Thank you very much, Mr. Chair.
It's a pleasure to be here in person. It's been a very long time since I've had that opportunity. Usually it's been by Zooming, but it's very nice to see everybody in person today. Thank you for the opportunity to address the finance committee on the April budget.
I've decided to focus my comments specifically on capital gains taxation, which is one of the most complex areas of tax policy. Starting on June 24, 2024, the government increased the tax rate on realized capital gains from the disposal of assets by including two-thirds instead of one-half of gains as part of taxable income. For individuals, this increase applies to realized capital gains net of losses in excess of $250,000. For corporations, the higher rate applies to all of their net capital gains.
The budget estimates that only 40,000 individual taxpayers—0.3% of all filers—and 307,000 corporations—12.7% of all corporate tax filers—will be impacted by the increased capital gains tax.
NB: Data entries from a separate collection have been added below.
First-principles data

ωB97M-V/SMD//B3LYP-D4 with 12 explicit outer waters predicts that the reaction [In(C₂H₆O₇P₂)(H₂O)₄]⁺(aq) ⇌ [In(C₂H₆O₇P₂)(OH)(H₂O)₃](aq) + H⁺(aq) (ligand, in any protonation state: 1-hydroxyethane-1,1-diphosphonate) (remark: this method missed its lab check; the method's mean absolute error on like measurements is 1.6 log units) has a pKa at 25 °C of 7.0 and a standard Gibbs energy of reaction at 25 °C of 39.7 kJ/mol. LC-ωPBE-D3(BJ)/SMD//B3LYP-D4 with no outer waters and a literature proton hydration energy gives the aqueous equilibrium CH3N4⁺ ⇌ CH2N4 + H⁺ (ligand, in any protonation state: tetrazolate) (remark: the same calculation in ωB97M-V/SMD missed its lab check; the method's mean absolute error on like measurements is 3.8 log units) a pKa at 25 °C of -4.4. PBE0-D3(BJ)/SMD//B3LYP-D4 with no outer waters and a literature proton hydration energy predicts that the reaction [Ru(NH₃)₃(H₂O)₃]³⁺ ⇌ [Ru(NH₃)₃(OH)(H₂O)₂]²⁺ + H⁺ in aqueous solution (remark: the same calculation in ωB97M-V/SMD missed its lab check; the method's mean absolute error on like measurements is 4.1 log units) has a pKa at 25 °C of -1.7. ωB97M-V/SMD//B3LYP-D4 with 12 explicit outer waters gives the ionization of neutral FeCl₃(H₂O)₃ in water yielding the FeCl₃(OH)⁻ anion, H⁺ and 2 H₂O (remark: this method missed its lab check; the method's mean absolute error on like measurements is 1.6 log units) a pKa at 25 °C of 7.6 and a standard Gibbs energy of reaction at 25 °C of 43.4 kJ/mol. ωB97M-V/SMD//B3LYP-D4 with 12 explicit outer waters gives the aqueous acid–base equilibrium [GaCl₃(H₂O)] ⇌ H⁺ + [GaCl₃(OH)]⁻ (remark: this method missed its lab check; the method's mean absolute error on like measurements is 1.6 log units) a pKa at 25 °C of 1.7 and a standard Gibbs energy of reaction at 25 °C of 9.7 kJ/mol. ωB97M-V/SMD//B3LYP-D4 with no outer waters and a literature proton hydration energy gives the proton dissociation step [Ni(C₆H₅N₃)(H₂O)₅]^2+ <=> [Ni(C₆H₄N₃)(H₂O)₅]^+ + H^+ in water (ligand, in any protonation state: benzotriazole) (remark: this method missed its lab check; the method's mean absolute error on like measurements is 4.1 log units) a pKa at 25 °C of 5.0 and a standard Gibbs energy of reaction at 25 °C of 28.8 kJ/mol. r2SCAN-D4/SMD//B3LYP-D4 with 12 explicit outer waters predicts that the aqueous-phase reaction HNCS = NCS⁻ + H⁺ (ligand, in any protonation state: thiocyanate) (remark: the method's mean absolute error on like measurements is 2.0 log units; a structure keeps a stray imaginary mode) has a pKa at 25 °C of -2.5. PBE0-D3(BJ)/SMD//B3LYP-D4 with no outer waters and a literature proton hydration energy predicts that the aqueous acid–base equilibrium [Ru(OH)₃(H₂O)₃] ⇌ H⁺ + [Ru(OH)₄(H₂O)₂]⁻ (remark: the same calculation in ωB97M-V/SMD missed its lab check; the method's mean absolute error on like measurements is 4.1 log units) has a pKa at 25 °C of 13.3. LC-ωPBE-D3(BJ)/SMD//B3LYP-D4 with no outer waters and a literature proton hydration energy gives the reaction [Sb(OH)₄(H₂O)₂]⁺(aq) ⇌ [Sb(OH)₅(H₂O)](aq) + H⁺(aq) (remark: the same calculation in ωB97M-V/SMD missed its lab check; the method's mean absolute error on like measurements is 4.1 log units) a pKa at 25 °C of -4.0. r2SCAN-D4/SMD//B3LYP-D4 with no outer waters and a literature proton hydration energy predicts that the acid dissociation C₆H₆N₃⁺ ⇌ C₆H₅N₃ + H⁺ in water (ligand, in any protonation state: benzotriazole) (remark: the same calculation in ωB97M-V/SMD missed its lab check; the method's mean absolute error on like measurements is 3.4 log units) has a pKa at 25 °C of -1.7. LC-ωPBE-D3(BJ)/SMD//B3LYP-D4 with no outer waters and a literature proton hydration energy gives the aqueous equilibrium [Pd(C6H5N3)(H2O)3]²⁺ ⇌ [Pd(C6H4N3)(H2O)3]⁺ + H⁺ (ligand, in any protonation state: benzotriazole) (remark: the same calculation in ωB97M-V/SMD missed its lab check; the method's mean absolute error on like measurements is 4.1 log units) a pKa at 25 °C of 2.5. ωB97M-V/SMD//B3LYP-D4 with 12 explicit outer waters gives the aqueous equilibrium [Cr(H2PO4)(H2O)5]²⁺ ⇌ [Cr(HPO4)(H2O)5]⁺ + H⁺ (ligand, in any protonation state: phosphate) (remark: this method missed its lab check; the method's mean absolute error on like measurements is 1.6 log units) a pKa at 25 °C of -1.1 and a standard Gibbs energy of reaction at 25 °C of -6.5 kJ/mol. PBE0-D3(BJ)/SMD//B3LYP-D4 with no outer waters and a literature proton hydration energy predicts that the aqueous equilibrium [NiCl(H2O)5]⁺ ⇌ [NiCl(OH)(H2O)4] + H⁺ (remark: the same calculation in ωB97M-V/SMD missed its lab check; the method's mean absolute error on like measurements is 4.1 log units) has a pKa at 25 °C of 13.9. r2SCAN-D4/SMD//B3LYP-D4 with no outer waters and a literature proton hydration energy gives the aqueous acid–base equilibrium [Au(OH)(H₂O)] ⇌ H⁺ + [Au(OH)₂]⁻ (remark: the same calculation in ωB97M-V/SMD missed its lab check; the method's mean absolute error on like measurements is 4.0 log units) a pKa at 25 °C of 6.3. ωB97M-V/SMD//B3LYP-D4 with 12 explicit outer waters plus a DLPNO-CCSD(T) correction found without them predicts that the aqueous equilibrium [InCl3(H2O)3] ⇌ [InCl3(OH)(H2O)2]⁻ + H⁺ (remark: the same calculation in ωB97M-V/SMD missed its lab check; the method's mean absolute error on like measurements is 1.9 log units) has a pKa at 25 °C of 4.9. PBE0-D3(BJ)/SMD//B3LYP-D4 with no outer waters and a literature proton hydration energy gives the proton dissociation step [InF(H₂O)₅]^2+ <=> [InF(OH)(H₂O)₄]^+ + H^+ in water (remark: the same calculation in ωB97M-V/SMD missed its lab check; the method's mean absolute error on like measurements is 4.1 log units) a pKa at 25 °C of 3.0.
First-principles data

In experiments on Ca2SnO4 (Pbam), the volume is 13.02 Å³/atom (diffraction). When orthorhombic calcium orthostannate (Pbam, No. 55) is calculated with rigid-ion Morse (force field), the V/N is 13.2 A^3/atom.
In experiments on In (I4/mmm), the volume is 25.49 Å³/atom (diffraction). We ran BLYP on cubic indium (Fm-3m, No. 225) and found that its V/N is 31.3 A^3/atom.
When rhombohedral Mg4AlSb (R-3m, No. 166) is calculated with SevenNet-0 (machine-learned potential), the V/N is 26.0 A^3/atom.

The lower number of personal filers hinges on the design of the tax change, including a $250,000 capital gains threshold for individuals, which the budget claims limits its economic costs and its incidence on the wealthiest.
However, capital gains are often lumpy, because assets are sold regularly. Many taxpayers may realize more than $250,000 in capital gains in a single year, but not in others. Significant asset disposal, such as selling real estate, farmland, business assets, secondary homes, or during events like death or immigration, may occur only once or twice in a person's lifetime. Longitudinal data from 2011 to 2021 shows an average of 40,664 tax filers per year reporting capital gains exceeding $250,000, aligning with the budget's forecast. If these were the same individuals each year, the affected group would be small. However, further analysis reveals that nearly two-thirds of taxpayers who reported over $250,000 in capital gains in 2011 did so only once in the subsequent 11 years, and only about 3.5% reported such gains in seven years or more. Importantly, many of these taxpayers have middle-class or modest incomes aside from their capital gains. In 2018, 50% of those with $250,000 in capital gains had non-capital gain taxable income below $117,592, with 10% only having $18,131. This demonstrates that significant capital gains can occur for individuals who are not consistently high earners.
Far more Canadians will be affected by the tax change than the government seemed to anticipate. I estimated that 22,088 unique Canadian taxpayers per year, or 1.26 million Canadians on a lifetime basis—4.3% of taxpayers—will be affected by the increase in the capital gains tax on individuals, half of whom earn less than $117,000 per year.
The other claim in the budget was that the capital gains tax increase would have no impact on business investment. I will argue that this is incorrect, for two reasons.
First, as in many other countries, Canadians have a bias to invest at home. Smaller companies don't have easy access to international markets. Companies that are Canadian-controlled need a significant share of Canadian ownership beyond 2.5%. Canadians have more information about domestic opportunities and risks than they have with respect to international assets. While Canada doesn't have capital controls, except for Investment Canada Act limitations on foreign direct investment, the dividend tax credit and certain other tax preferences apply only to Canadian resident companies, not foreign ones. If there was no home bias, Canadian household ownership of Canadian companies would obviously be much smaller and have little impact on the cost of investment for large companies. However, based on Statistics Canada data, I estimate that Canadian households own 35.5% of listed company shares in Canada. Under home bias, capital gains taxes have been shown to suppress equity values and raise the cost of equity finance investment of Canadian companies, based on studies looking at the capital gains tax reductions in 2000—and I will admit, I was an author with Kevin Milligan and Tom Wilson at that time.
Second, tax increases on corporate capital gains increase the cost of investment, not only for small and medium enterprises, but also for large corporations. Since the corporate tax applies to nominal capital gains, that capital gains tax increases the cost of investment even if there are no real capital gains. From 2011 to 2021, taxable corporate capital gains were roughly 7% of corporate taxable income of non-financial corporations. By the way, one should not look at financial ones, because financial traders are taxed on all their capital gains, and that should be recalled. Based on merger and acquisition data, and the market value of the stock market, I estimate that the annualized non-financial capital gains tax rate, the so-called accrual equivalent capital gains tax rate, rose from 6.4% to 8.5% due to the budget's capital gains tax hike.
Overall, the capital gains tax hike had a significant impact on the incentive to hold capital in Canada and on employment. Two-thirds of the impact is due to an increase in the corporate capital gains tax rate, and one-third is due to the increase in the personal capital gains tax rate. We estimate that the tax-inclusive cost of capital of Canadian companies rose by 5%. Based on a conservative assumption that an increase in the tax-inclusive cost of capital by 10% causes the capital stock to fall by 7%, I estimate that Canada's capital stock would fall by $127 billion.